Antiques Made Daily

Time concepts create fascinating perspectives.  I’ve been reminded of this recently when for a treat my family gave me the gift of wondering a bookstore at my leisure with a hand fat with green.  This, one of my favorite pastimes often overwhelms them with tedium.  However, I was given this treat and with my time I lingered the isles with no schedule demands ahead.  Eventually I stumbled across a section labeled ‘New History’.  Now lets be honest history isn’t new.  By definition history is ‘the study of past events’, clearly not new events.  History has happened and will never be new.  Writing about the past, no matter how recent a past, will never be new for it has already happened.  After all Geoffrey Chaucer once said, “Time and tide wait for no man”, clearly not even authors.  This is the point where I pause in my bookstore journey and stretch my mind to figure out what this could possibly mean.  And, to be honest I’m thinking negative, condescending thoughts on the ‘brilliant’ employee who suggested such a section when…I flash back to another moment just like this one.  I pulled up short, stopping my cognitive beat-down of the term New History, remembering a store in Virginia called Antiques Made Daily.

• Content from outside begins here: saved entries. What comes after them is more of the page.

formula; symmetry; method; estimated energy band gap [eV]
Na2GaRhS4; R-3m; ML-r²SCANh; 2.1
monoclinic Ge1 O3 Sr2; P2₁/c, no. 14; ML-DFT-r2SCAN; 3.1
rhombohedral francium sodium gallium hydride FrNaGa₂H₈; R3̄, no. 148; ML-DFT-r2SCAN; 5.4
cubic potassium niobium fluoride KNbF₆; Fm3̄m, no. 225; ML-DFT-r2SCAN; 6.4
Machine-learning estimates for materials that may not exist (not first-principles results):

ML-r2SCAN+rVV10 run on Co(0001) coating on K-terminated cubic perovskite-type KMgF₃(001) (remark: this method failed a lab check) finished: work of separation = 0.32 J/m²
ML-r2SCAN+rVV10 run on V(110) coating on fluorite-type SrF₂(110) (remark: this method failed a lab check) finished: work of separation = 0.74 J/m²
ML-r2SCAN+rVV10 run on CuZn(110) coating on δ-MoN-type MoN(101̄0) (remark: this method failed a lab check) finished: work of separation = 1.94 J/m²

The billboard on Rt. 211 stood out to me every time I passed it.  With jest and jeer I would say, out loud unfortunately, what a joke!  Thinking, this was stuff made to look like antiques maybe, reproductions likely, but not antiques and not possibly made daily.  But then, like in many small towns, I spoke out once to a close friend who notes that his cousin owns the place.  Oops, now I have to hear the explanation.  Antiques Made Daily was a custom furniture craftsman who would scour the countryside looking for fallen down barns and buildings.  He would buy up the rubble and larger timbers of Oak, Walnut etc. that had aged for hundreds of years and re-purpose them into unique beautiful furniture - all old antique wood being developed into pieces of art.  Yep, I was wrong and wrong big time.  Antiques were being made daily and in a way that I completely admired.  My offhanded negativeness flipped into aw and respect.

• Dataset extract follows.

A fitted model's guesses for known or invented materials

SmSeO2Al (Pmn21) was studied in ML-r2SCAN meta-GGA, where its ion-clamped dielectric constant (r²SCAN) equals 5.22.

Mg$_{5}$Na$_{2}$S$_{6}$ (P4$_{2}$/nmc) was studied in ML-r2SCAN meta-GGA, where its ion-clamped dielectric constant (r²SCAN) equals 3.66.

Na2MoF6 (P-31m) was studied in ML-r2SCAN+U and HSE06, where its high-frequency relative permittivity equals 2.07.

Within ML-HSE06 hybrid DFT, KYSnGeS5 (P-1) is found to have a high-frequency relative permittivity of 5.45.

Time can be explained by math but math doesn’t define time no matter our tendency to do so.  We look at time in terms of measurable, finite explanations.  However time is clearly more perspective than any single numerical definition.  What is mid-life, clearly something on my mind.  Is mid-life 40, 50…60 years old?  Or is mid-life when I drove out of Michigan State University last month with my oldest son, after looking at yet another college.  Or when we stopped at the coffee shop that day for company on our ride home and in looking at the map on our iPhones, sick of such small letters, finally gave in and made the screen-print setting larger.  Or is mid life when we did make the print larger and my wife and I laughed out loud with joy because of the relief we found when being about to read our screens at last.

The summer feels over.  I’m waist deep in class preparations, planning new student tours and cleaning the studio.  Classes’ start in a week and this all comes with just a little sadness.  I’m not ready for summer to be over like I’m not ready for mid-life.  I’m not ready to be done.  But, it’s not or not exactly.  Technically the Gardens were planted in late May and our first harvest was early June.  We have crops that are only now starting to come to fruition and harvest is planned deep into October.  We are truly in the midlife of our Garden.  And, if I dig deep enough for a parable I will note that the Garden in its juvenile weeks was simple and incomplete with very little bounty.  Now at halfway we are digging into the real fruits of the work.  As a matter-a-fact the full harvest from our efforts will come best in the last half of the Garden life.  The work, the building, nurturing and growing have been done and only now will the garden truly be at its full potential - clearly a perspective on time.  Yet it’s so hard not to feel, “How did it get so late so soon?  Its night before its afternoon, December is here before its June, My goodness how the time has flewn.  How did it get so late so soon?” – Dr. Seuss.